The story that most easily caught my eye was “A Pilgrim’s Progress”. While reading this story at first I was conflicted. When Noeli began to attend Primary School and learn how to behave, his teacher told the students that they must carry a bible with them at all times to avoid Temptation. Temptation is brought into this world by Satan. At the very end of the lesson between Noeli and his teacher, his teacher reminds the students that, “And remember that Adam and Eve ate the snake and lost all their clothes because they did not carry their bibles around with them” (pg. 29). The story is referring to sexual Temptation. The snake is a metaphor for Temptation creeping in. Noeli’s Sunday School teacher uses negative words to describe the snake, she says, “The snake, children is an ugly, oily thing. It worms its way into all sorts of things, especially where it shouldn’t go. We’re lucky there are no snakes in Tiko” (pg. 29). At first to the reader, the telling of the story of Adam and Eve makes it seem as if sex is frowned upon by the Tikongs. To them, sex is temptation, which is brought upon by Satan.
Earlier in the text, though, we learn about Manu’s relative, Sione Falesi. Sione is said to be the most important person in the secular and spiritual realm. The reason everybody goes to church all day on Sundays is to make up for the many of sins that they create all week, the other six days. This originally started because of the many of errors that Sione has committed throughout the week, and he wants everybody, including god, to forgive everybody. A result of all of the sins that Sione has committed is his sixteen children. An important point that draws these two separate stories today is, “’The Seventh is the Day of the Lord; every other day belongs to Satan,’ Manu explained. And Satan, as Teachers of Sunday School say, does nothing but lead people into Temptation. Thus the six days that belong to Satan are not only a period of rest and recovery, but also of Temptation and much, much sin” (pg. 3). In the beginning, it seemed as if the Tikongs used religion to forgive them for their true selves, which are sinners. The question that kept reappearing was, if they worshiped the Lord over Satan then why was 6 days spent practicing Satan’s sins and one day practicing the Lord’s forgiveness for the sin?
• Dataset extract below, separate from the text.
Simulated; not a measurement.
{"formula": "SnGeO4", "space_group": "I4_1md", "property": "vacancy", "of": {"defect": "Sn vacancy", "charge": 0}, "method": {"name": "r²SCAN supercell, relaxed in a fixed cell", "program": "dft", "known_error": "In 25 pure metals the vacancy's energy was 0.3 eV from the measured one on average and up to 1.1 eV off, and five vacancies other than O's in compounds with a gap were 0.2 to 1.1 eV too low; no alloy or metallic compound was checked, and of magnetic compounds only two oxides, whose O vacancies were 0.3 and 0.9 eV too high."}, "notes": ["It is in a supercell of 96 atoms that repeats every 11.0 Å.", "In the compound the chemical potential of Sn is at most its element's, and wherever it is lower, the vacancy costs less by as much.", "Only the neutral defect was calculated, though in a crystal with a gap a charged one may cost less.", "The values leave out spin–orbit coupling.", "The remaining notes are on the crystal's structure and ground state.", "The gap of an oxide of Zn, Cd, In or tetravalent Sn in r²SCAN is often half the real one."], "caution": "Some of these results are doubtful; see the notes after them.", "values": {"formation_energy_with_its_atom_put_in_its_element_eV": 11.21, "element_as": "grey Sn (space group Fd-3m)", "change_of_net_moment_muB": 0.0}, "structure": {"cell": {"a": 6.506, "c": 6.074}, "sites": [["Sn", "4a", 0, 0, 0], ["Ge", "4a", 0, 0, 0.497], ["O", "8b", 0, 0.1902, 0.2671], ["O", "8b", 0, 0.1944, 0.7327]], "relaxed_in": "r²SCAN", "starting_structure": "a calculated one from the Alexandria database"}, "ground_state": {"method": "r²SCAN", "program": "dft", "energy_above_hull_meV_per_atom": 50, "magnetic_order": "none"}, "notes_on_the_results": {"notes": ["Those differ slightly, which adds to the error of any difference between the runs, and can by itself fail a check.", "With no atom moved, it would take 14.22 eV in a run without spin, and perhaps far less with spin.", "Relaxing moves the nearest atoms: 6 O by between 1.14 Å inwards and 0.03 Å outwards. That counts only the distance from the site, and the whole move is up to 2.03 Å. The distances that shorten by 0.4 Å or more, to under 3.6 Å, are 1 O–O from 3.25 to 1.39 Å, 1 O–O from 2.94 to 1.50 Å, 1 O–Sn from 3.72 to 2.97 Å, 1 Ge–O from 4.81 to 2.90 Å, 1 Ge–O from 4.68 to 3.08 Å, 1 O–O from 2.81 to 2.38 Å and 3 more, which may include new bonds.", "The crystal's gap in r²SCAN is 1.92 eV, and the vacancy leaves 4.0 electrons in it, about 0.5 eV above the valence band. Further filled levels lie up to about 0.1 eV above the valence band.", "A learned potential (PET-OMat) gave DFT its first guess. It also pushed the atoms around this vacancy to look for other minima, and the lowest that it reached in that way led DFT to a higher form. Nine further starting structures for DFT had a new bond or two between the vacancy's anions, or one anion moved into the empty site. One of the second kind gave the lowest form. Also relaxed: the same site from a pushed guess, 0.35 eV higher (its largest move is O's 1.95 Å and its shortest new contact is O–O at 1.27 Å); the same site from a starting structure with bonded anions, 0.45 eV higher (its largest move is O's 1.37 Å and its shortest new contact is O–O at 1.31 Å); the same site from a starting structure with bonded anions, 0.97 eV higher (its largest move is O's 1.63 Å, its shortest new contact is O–O at 1.30 Å and its highest filled level lies about 0.6 eV above the valence band); the same site from a starting structure with bonded anions, 1.10 eV higher; the same site from its first guess, 1.53 eV higher; the same site from a starting structure with bonded anions, 1.97 eV higher."]}, "run_times": {"this_property": ["The learned potential PET-OMat, relaxations of a supercell with a vacancy (95 atoms, 1 defect position): 2.5 min on 16 vCPUs (AMD EPYC).", "r²SCAN relaxation in a fixed cell, 18 runs (2×2×2 k-mesh): from 46 s (95 atoms, 6 steps) to 9.2 min (95 atoms, spin-polarised, 19 steps) on 16 vCPUs, summing to 44 min.", "r²SCAN single point, 28 runs (95 atoms): from 26 s (2×2×2 k-mesh) to 3.0 min (2×2×2 k-mesh, spin-polarised) on 16 vCPUs, summing to 39 min.", "r²SCAN single point, 2 runs (12 atoms): 8 s (4×4×4 k-mesh) and 13 s (6×6×6 k-mesh) on 4 vCPUs.", "r²SCAN single point, 2 runs (95 atoms, 2×2×2 k-mesh, spin-polarised): 8.3 to 12 min each on 16 vCPUs (Intel Xeon).", "Together these used 28 vCPU-hours.", "Its runs, timed or not, include those on the perfect crystal, but not any shared ones behind its element's energy."]}}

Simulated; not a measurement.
{"formula": "YMg8Zn4", "space_group": "I4/mmm", "property": "relaxed structure and formation energy", "method": {"name": "r²SCAN", "program": "dft", "known_error": "On alloys and other crystals with few anions or none in our tests, it missed measured formation enthalpies by 0.05 eV per atom and volumes by 1.5% on average. Its competing phases and elements may have used one too. Put on one zero, their energies agreed within 0.13 meV per atom in nine of ten, but about one magnetic run in fifty ended in another state."}, "notes": ["A learned potential took the relaxation's first steps, and DFT finished it. No distortion of lower symmetry was looked for, except any that an order of spins or orbitals brings, so the crystal may be unstable against one.", "The hull is built from a list of measured and predicted phases of these elements, in the same method. Most of those were relaxed by a learned potential and then loosely by DFT, which in a few left the potential's cell as it was.", "In our tests the cohesive energies of 22 transition metals missed by 0.4 eV per atom on average, and a compound carries its elements' errors in proportion.", "The states at the Fermi level are averaged over about 0.1 eV.", "A label such as Mg1 counts that element's sites, in the structure's order.", "The formation energy is relative to hcp Y (ferromagnetic in r²SCAN, unlike the real metal; the moments lower that metal by about 40 meV per Y atom), hcp Mg and hcp Zn.", "Our list of phases has no other structure of this formula, so none was compared."], "structure": {"cell": {"a": 9.681, "c": 5.472}, "sites": [["Y", "2a", 0, 0, 0], ["Mg", "8i", 0.3463, 0, 0], ["Mg", "8j", 0.2863, 0.5, 0], ["Zn", "8f", 0.25, 0.25, 0.25]], "relaxed_in": "r²SCAN", "before_relaxation": {"source": "a calculated one from the Alexandria database", "space_group": "I4/mmm", "cell": {"a": 9.685, "c": 5.595}, "sites": [["Y", "2a", 0, 0, 0], ["Mg", "8i", 0.3453, 0, 0], ["Mg", "8j", 0.286, 0.5, 0], ["Zn", "8f", 0.25, 0.25, 0.25]]}}, "values": {"formation_energy_eV_per_atom": -0.144, "energy_above_hull_meV_per_atom": 7, "cohesive_energy_eV_per_atom": 1.97, "band_gap_eV": 0.0, "states_at_fermi_level_per_eV_per_atom": 0.31, "unenhanced_sommerfeld_coefficient_mJ_per_K2_per_mol_of_atoms": 0.73, "density_g_per_cm3": 3.53, "volume_Å3_per_atom": 19.73, "magnetic_order": "none", "dimensions_of_bonding": 3, "is_polar": false, "nearest_neighbours_Å": {"Zn–Zn": 2.74, "Mg–Zn": 2.8, "Y–Mg": 3.35}, "neighbours": {"Y": "12 Mg (4 at 3.35 and 8 at 3.43 Å) and 8 Zn at 3.69 Å", "Mg1": "4 Zn at 2.93 Å, 9 Mg at 2.98 to 3.45 Å and 1 Y at 3.35 Å", "Mg2": "4 Zn at 2.80 Å, 6 Mg (2 at 2.93, 2 at 3.02 and 2 at 3.15 Å) and 2 Y at 3.43 Å [distorted icosahedron]", "Zn": "2 Zn at 2.74 Å, 8 Mg (4 at 2.80 and 4 at 2.93 Å) and 2 Y at 3.69 Å [icosahedron]"}, "lowest_mixture_of_other_formulas": [{"formula": "Mg", "share_of_atoms": 0.538}, {"formula": "YMgZn5", "space_group": "Pnma", "share_of_atoms": 0.359, "formation_energy_eV_per_atom": -0.318, "structure_is_by_analogy": true}, {"formula": "YMgZn2", "space_group": "Fm-3m", "share_of_atoms": 0.103, "formation_energy_eV_per_atom": -0.361, "structure_is_from": "the Materials Project"}], "energy_above_that_mixture_meV_per_atom": 7}, "notes_on_the_results": {"notes": ["The relaxed crystal is itself among the listed phases, one from Alexandria.", "No lower state came from starting with parallel or opposed spins."]}, "run_times": {"relaxation_and_ground_state": ["The learned potential PET-MAD, first guess at the structure, which DFT may not use (13 atoms): 20 s on 4 vCPUs (AMD EPYC).", "r²SCAN single point, 7 runs (13 atoms): from 11 s (160 k-points, light settings) to 22 s (360 k-points) on 4 vCPUs (AMD EPYC), summing to 2.0 min.", "r²SCAN single point, 3 runs (26 atoms, spin-polarised, light settings): from 11 s (80 k-points) to 18 s (96 k-points) on 16 vCPUs (AMD EPYC), summing to 44 s.", "r²SCAN relaxation (13 atoms, 160 k-points, 4 steps): 9 s on 16 vCPUs (AMD EPYC).", "r²SCAN single point with band energies (13 atoms, 160 k-points, bands at 94 k-points): 11 s on 16 vCPUs (AMD EPYC).", "Together these used 26 vCPU-minutes."]}}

Noeli’s first experience with a girl was while he was “window shopping”, which seems almost as a pun, because the only thing he was interested in with Lisi and Mina were their bodies. He tells how he always walked “twenty years from the rear ends of the Marching Girls” (pg. 31). When describing his experience with eternal ecstasy while standing on the Tulisi street corners, he describes the girls’ bodies and the way that their arms, hips, and legs rubbed him. His eternal ecstasy ended when he fell face up in between Lisi’s legs. With Lisi and Mina, what he thought was eternal ecstasy was the temptation of their bodies, the sexual temptations. After this, he meets another girl, Kali. While describing Kali, Noeli spoke of her beauty, the way she played an instrument, and her soul. The narrator tells, “Noeli was more concerned with the music in Kali’s soul. As he looked through her into the beauty of her loveliness, and as he contemplated her other potentials, Noeli’s soul quivered and flipped, to say the least” (pg. 33). Noeli connected to Kali through their souls, rather than a connection through the pleasures of their bodies.
Without Noeli’s story, it was difficult to understand how they worshiped the Lord, but spent more time living Satan’s way. Noeli shows the audience that without the sins and errors made, without the temptations of Satan, the Tikongs would not know how to live in the goodness of the Lord. This isn’t just relevant to the Tikongs, though. As human beings, we learn from our mistakes every day, so that we can move on to better beings. Noeli learned from not finding eternal ecstasy through the pleasure of physically touching a girl, something had to change. He soul had to be what connected to the girl, this would give him eternal ecstasy.